I thought about the problems taking a high-energy-four-year-old would mean. First, we couldn’t possible pack two adults and two kids into one canoe along with food, tents, fishing equipment, and gear for three nights and four days in the woods. Which meant either finding another adult to accompany us, trying out Adrien as the bow paddler in Matt’s canoe, with Avery duffing. But we were weeks away from the trip and there was no chance we’d find another canoeist to join us. Jack, my youngest son, an Eagle Scout and nearly 22, would have been the logical choice. Or my wife, René. But both of them are still working and weren’t available.

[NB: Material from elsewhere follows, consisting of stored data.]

Compound & Symmetry & System & Method & Remark & Result \\
\hline
AgCNO & #148 & neutral point defect C$_{N}$, 24-atom cell & vdW-DF-cx & - & net μ$_{spin}$ per cell 1 μ_B; maximum spin magnetic moment on a single atom 0.391 μ_B \\
Br$_{2}$CsTl & #166 & - & WC & - & theoretical largest spacing between adjacent energy levels near the Fermi level 3.211 eV; theoretical highest occupied to lowest unoccupied eigenvalue gap 3.211 eV \\
Ba$_{2}$BiLuO$_{6}$ & #12 & point defect Si$_{Bi}$, 1 in 4 & DFT (r2SCAN) & - & net μ$_{spin}$ per cell 1 μ_B; maximum spin magnetic moment on a single atom 0.203 μ_B \\
AlBaCaCu & #160 & point defect Zn$_{Al}$, 1 in 7 & DFT (LDA) & - & electronic density of states near the Fermi level (within about 0.4 eV) 0.852 states/eV per atom \\
B$_{3}$CaN$_{6}$Sr$_{4}$ & #229 & point defect O$_{N}$, 1 in 12 & vdW-DF-cx & - & electronic density of states near the Fermi level (within about 0.4 eV) 0.149 states/eV per atom \\
CoMn$_{8}$ & #139 & - & MEAM (force field) & not the ground state & G$_{Hill}$ 42.06 GPa; polycrystalline Young's modulus (Hill) 115.0 GPa; C$_{11}$ 212.2 GPa; C$_{12}$ 88.90 GPa; C$_{13}$ 128.9 GPa; C$_{33}$ 172.6 GPa \\
Mo$_{8}$Nb(110) slab & #139 & 6.7 Å film & DFT (PBEsol) & - & electronic density of states near the Fermi level (within about 0.2 eV) 1.014 states/eV per atom \\
AgPS & #62 & point defect Se$_{S}$, 1 in 8 & DFT (r2SCAN) & - & energy of substitution 0.29 eV \\
CaCuSn & #129 & point defect Mn$_{Cu}$, 1 in 8 & DFT (r2SCAN) & - & electronic density of states near the Fermi level (within about 0.4 eV) 0.444 states/eV per atom; DOS spin polarization near E$_{F}$ 6.18 %; net μ$_{spin}$ per cell 3.737 μ_B; maximum spin magnetic moment on a single atom 4.075 μ_B \\
Ag$_{2}$LaZn & - & thin film exposing the (11-20) face, about 11 Å thick (on the ordered crystal's own axes) & DFT (PBEsol) & - & cell length a 5.490 Å; b 7.145 Å; avg. NN distance r$_{NN}$ 2.796 Å; distance between the outermost atomic planes 9.116 Å \\
KNaCu2Te2 & P-3m1 & Sb substituting for Te, 1 in 8 & hybrid DFT (HSE06) & doubtful: it includes the strain energy of another functional's geometry & energy of substitution 1.70 eV \\
wurtzite-stannite Cu$_{2}$S$_{4}$SiZn & - & point defect Ni$_{Zn}$, 1 in 4 & DFT (r2SCAN) & - & net μ$_{spin}$ per cell 2 μ_B; maximum spin magnetic moment on a single atom 1.288 μ_B \\
Zr4NbCN4 & R-3m & neutral B interstitial, 30-atom cell, from the pure elements & DFT (r2SCAN) & - & ΔE$_{f}$ 4.28 eV \\
FTl & - & thin film exposing the (010) face, about 9 Å thick & GW (G0W0@r2SCAN) & - & theoretical band gap 5.12 eV \\
Ag$_{3}$Sn & #194 & neutral point defect N$_{i}$, 24-atom cell, Sn-rich & hybrid DFT (HSE06) & doubtful: it includes the strain energy of another functional's geometry & ΔE$_{f}$ 3.45 eV \\
Ag$_{6}$AuIn$_{2}$ & #12 & - & r2SCAN+SOC & - & electronic density of states near the Fermi level (within about 0.4 eV) 0.263 states/eV per atom \\
RbMgMnCl6 & C2 & (100) surface, 9.8 Å film & DFT (r2SCAN) & - & electron affinity χ 6.41 eV \\
Mo$_{2}$S$_{8}$TaV & #156 & - & r2SCAN+D3(BJ) & - & maximum spin magnetic moment on a single atom 0.986 μ_B \\
CaIn$_{2}$Ir$_{4}$Sn$_{4}$ & - & thin film exposing the (001) face, about 14 Å thick (on the ordered crystal's own axes), with Si for the outermost Sn & HSE12 & doubtful & E$_{vac}$ − E$_{F}$ 4.94 eV \\
In$_{2}$MgRh$_{3}$ & #164 & - & r2SCAN+D3(BJ)-ATM & - & average volume per atom 15.7 A^3/atom \\
AsGa$_{2}$N & #26 & neutral point defect As$_{Ga}$ (site 2 of 2), 32-atom cell, from the pure elements & DFT (r2SCAN) & - & ΔE$_{f}$ 1.94 eV \\
As$_{3}$CrMoP & #8 & - & HSEsol & - & electronic density of states near the Fermi level (within about 0.4 eV) 0.145 states/eV per atom; alloy formation enthalpy from the Cm parent compounds MoCrAs$_{4}$ and MoCrP$_{4}$ -6.959 meV/atom \\
spinel Mg$_{2}$O$_{4}$V & - & point defect Ti$_{V}$, 1 in 4 & DFT (PBEsol) & - & electronic density of states near the Fermi level (within about 0.4 eV) 0.284 states/eV per atom; DOS spin polarization near E$_{F}$ 99.83 %; net μ$_{spin}$ per cell 3 μ_B; maximum spin magnetic moment on a single atom 0.822 μ_B \\
F$_{6}$Mn$_{2}$Sr(10-11) slab & #162 & 7.0 Å film & HISS & - & E$_{vac}$ − E$_{VBM}$ 7.22 eV \\
ZrCo3B2 & R-3m & Hf substituting for Zr (site 1 of 2), 1 in 6 & MS0 & - & electronic density of states near the Fermi level (within about 0.4 eV) 0.470 states/eV per atom \\
F$_{4}$O$_{2}$Rb$_{2}$Te(101) slab & #87 & 10.2 Å film & hybrid DFT (HSE06) & - & E$_{vac}$ − E$_{VBM}$ 7.55 eV \\
IrRhPd & P-3m1 & (10-10) surface, 9.4 Å film & r2SCAN+SOC & - & E$_{vac}$ − E$_{F}$ 5.07 eV \\
BiLa$_{3}$O$_{3}$ & #12 & - & MACE-MPA-0+D3(BJ) (machine-learned potential) & - & E$_{form}$ -2.97 eV per atom \\
HfO$_{6}$SnSr$_{2}$(100) slab & #87 & 11.4 Å film & DFT (LDA) & doubtful: it includes the strain energy of another functional's geometry & E$_{surf}$ 1.52 J/m^2 \\
AsGa$_{4}$Sb$_{3}$ & #115 & neutral point defect Sb$_{Ga}$ (next to 2 As and 2 Sb), 32-atom cell, from the pure elements & PET-OMAD-S (machine-learned potential) & - & ΔE$_{f}$ 1.38 eV \\
GaGe$_{2}$Pd$_{8}$(001) slab & #71 & 5.8 Å film & DFT (PBEsol) & - & E$_{vac}$ − E$_{F}$ 5.05 eV \\
Ca$_{2}$Ga$_{2}$LaZn$_{2}$(11-20) slab & #166 & 11.1 Å film & DFT (r2SCAN) & doubtful: the cells may differ in a second way, such as a distortion that only some of them made, so their differences needn't come from the stated change & electronic density of states near the Fermi level (within about 0.2 eV) 0.640 states/eV per atom \\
First-principles data

Compound, Case, Theory, Remark, Result
α-cristobalite SiO2(101) with 4.9 single silanols per nm², "Cl atom (in Cl3HMo; bonded to Mo; accepting 2 H bonds from O; one of 3 alike) of the adsorbed product of the step O-MoCl4* + AlHMe2 → O-MoHCl3* + AlMe2Cl (earlier: MoCl5 binds at O-H and loses Cl as HCl), coverage 0.61 per nm²", HSE06 ΔSCF on r2SCAN+rVV10 geometries, "its lab check passed, but had no case like this; the product may have lower forms", "core-level Cl 2p3/2 binding energy (from the vacuum level of the adsorbate-free surface, calibrated to one measured line) 205.24 eV"
S segregant at the Σ11 (113)[1-10] STGB in fcc Ir, "lowest-energy interstitial site, one solute atom per 0.86 nm²", r²SCAN, this method missed its lab check, segregation energy from a substitutional site in bulk Ir (negative if bound) 0.50 eV
HCN on the Si/Ti-terminated C54 TiSi2(131) surface (a < b < c setting), -, rev-vdW-DF2, this method missed its lab check; the surface itself rearranges, "adsorption energy (negative if bound) -2.09 eV; formation energy (against CH4(g), NH3(g) and H2(g)) 1.12 eV"
fcc Cu Σ3 (552)/(112) [1-10] asymmetric tilt grain boundary, -, r²SCAN, not checked against measurements, work of separation 3.28 J/m²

“I’ll have to kayak and you and Adrien and Avery can use the Old Town,” I said, thinking that the Coleman, our other paddling canoe, was too small for the gear we’d need if we added a kid.
“OK.”
The second problem was, well, pretty obvious. Like I said, Avery is high energy. Not that his older brother is lethargic. Adrien is plenty active in his own right. And the two of them together? They brawl and argue and carry on just like you’d expect from brothers three years apart. So I wasn’t concerned about having Avery join our little expedition simply due to his age. With his personality, I was worried he’d be bored silly while his brother and dad canoed Hog Creek’s winding, narrow course into Perent, a trip that usually takes two to three hours. There’s a ninety degree turn nearly every hundred yards, making Hog Creek laborious. And I was also concerned that the little guy would not take to sitting in the bottom of the Old Town as Matt and I paddled around the lake searching for walleye.
The third issue didn’t involve the kids or Matt directly. It was me. While I’ve kayaked on the Cloquet River, a wide, fairly flat, piece of water from my house to Bowman Lake, I’ve never taken a kayak into the BWCA. My skills in such a narrow, tippy, craft are rudimentary, which caused me brief concern.

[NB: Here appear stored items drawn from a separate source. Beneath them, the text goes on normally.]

ordered Hf1.5Ti1.5CrN4 in Immm by WC -> density of states within about 0.4 eV of the Fermi level 0.408 states/eV per atom, spin polarisation near the Fermi level 6.85 %, largest spin moment on one atom 2.221 μB
MgGeO3 in C2/m by LDA -> volume 10.0 Å³ per atom [experimental value: MgGeO3 (C2/c): volume 10.88 Å³/atom (293 K, diffraction)]
ceria (CeO2) in Fm-3m, O-site F (F_O), 1 in 16 by PBEsol -> lattice constant a 5.420 Å, mean distance from the doped site to its 4 nearest neighbours 2.409 Å, change in volume per atom 1.247 %
ZnS in R3m, S-site P (P_S), under -1% of biaxial strain in the (111) plane, 1 in 16 by PBE+D3(BJ) (remark: doubtful: it includes the strain energy of another functional's geometry) -> substitution energy 2.56 eV
ordered ZnSe0.75Te0.25 in P3m1 by PBEsol -> shear modulus (Hill average) 26.43 GPa, Young's modulus (Hill average) 69.15 GPa, elastic constant C11 97.83 GPa, elastic constant C12 45.10 GPa
ordered PbS0.2Se0.8(010) surface in Immm, 6.2 Å film by PBE -> surface energy 0.11 J/m²
RuO2 in P4_2/mnm, O-site Cl (Cl_O), 1 in 16 by r2SCAN -> lattice constant a 4.555 Å, lattice constant c 3.140 Å, mean distance from the doped site to its 3 nearest neighbours 2.217 Å, change in volume per atom 4.057 %
θ-Al2O3(100) surface in C2/m, 11.5 Å film by PBE+D3 -> ionization potential 7.08 eV
B2 NiMn in Pm-3m, (110) surface, 16.3 Å film by SevenNet-0 (machine-learned potential) -> surface energy 1.45 J/m²
hcp Y(10-10) surface, 12.5 Å film by rVV10 -> density of states within about 0.2 eV of the Fermi level 1.950 states/eV per atom
Cs2LiGaH4F2 in C2/m, Ga-site Sn (Sn_Ga), 1 in 4 by PBEsol -> calculated widest gap near the Fermi level 1.506 eV, calculated gap between filled and empty levels 0.000 eV
ordered Cs0.5K0.5Sn2Cl5 in I422 by r2SCAN -> density 3.453 g/cm³, mean distance to the nearest neighbour 2.735 Å, lattice constant a 8.095 Å, lattice constant c 14.70 Å, mean distance from K to its 10 nearest neighbours 3.482 Å, mean distance from Cs to its 10 nearest neighbours 3.582 Å
Mg2ZnS3(11-20) surface in P-3m1, 9.1 Å film by revPBE -> electron affinity 3.74 eV
SiGe in P3m1, (11-20) surface, 7.9 Å film, hydrogen-capped by LDA -> calculated smallest direct gap 1.149 eV
wurtzite ZnTe(11-20) surface, 8.5 Å film by r2SCAN+D3(BJ) (remark: doubtful: it includes the strain energy of another functional's geometry) -> surface energy 0.40 J/m² [experimental value: ZnTe (F-43m): surface energy 0.56 J/m² ((110) face, fracture energy, fracture experiments)]
Pt3S2Se4 in C2/m, sheet, 1 layer by LDA -> calculated smallest direct gap 1.481 eV
BaClBr in P4/nmm, (100) surface, 9.9 Å film by PBE -> electron affinity 2.04 eV
Sc2GaN3 in Cmc2_1 by PBEsol -> volume 12.5 Å³ per atom
Li2BiSbO6 in R3 by PBEsol -> lattice constant a 5.352 Å, lattice constant c 14.40 Å
Ru2Pt(001) surface in Immm, 4.1 Å film by PET-MAD-S 1.6 (machine-learned potential) -> surface energy 3.07 J/m²
Na4SeSO8 in F222, O-site Cl (Cl_O) (4-fold site), 1 in 16 by r2SCAN -> mean distance from the doped site to its nearest neighbour 2.673 Å, change in volume per atom 8.078 %
CoNiAl5(010) surface in Cm, 7.0 Å film by PBE -> calculated band gap 0.00 eV
Co(110) surface in Fm-3m, 6.2 Å film by PBE -> net moment 1.73 μB per atom
CoNiB(010) surface in Ima2, 9.8 Å film by PBEsol -> density of states within about 0.2 eV of the Fermi level 0.953 states/eV per atom, largest spin moment on one atom 1.298 μB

What the hell, I thought. No time like retirement to learn something new.
I spent the better part of the Wednesday before we left packing our gear and food. On Monday, Adrien and I’d gone into town to shop from the menu I’d created. We picked up food and supplies at Gander Outdoors and Cub Foods. After we completed our mission, we came back to the house and sorted the food: nearly all dried and dehydrated with the exception of some organic mandarin oranges I’d added as fresh fruit. That turned out to be a mistake: the oranges didn’t last a day before they started to sprout mold. We never ate a one. Anyway. After Adrien and I separated the food into meals, I packed everything in black plastic garbage bags and stuffed my dad’s old Duluth Pack (the best inheritance a son could ever hope for!) with food. Then I wandered out to the garage and dug through our camping bin and on the shelves for all of the cooking and other items we’d need for our journey: my two-person Alps tent; headlamp; cook kit and folding frying pan and sporks and plastic utensil set; battery powered lantern; camping hatchet; para cord; and two-burner propane Coleman and LP fuel. All of that gear was stuffed into an old Army duffle given to me with a smile by some supply grunt at Ft. Dix back in 1981 when I enlisted. I also packed my own Duluth Pack (a Christmas gift from Dad three decades ago: they really are built to last a lifetime!) with my clothes, rain gear, my tent, ThermaRest pad, a couple issues of The Sun magazine and a Sam Cook essay collection. I would eventually read the magazines in my tent at night by the light of a headlamp suspended from the tent’s ceiling. But the Cook? Never got to it.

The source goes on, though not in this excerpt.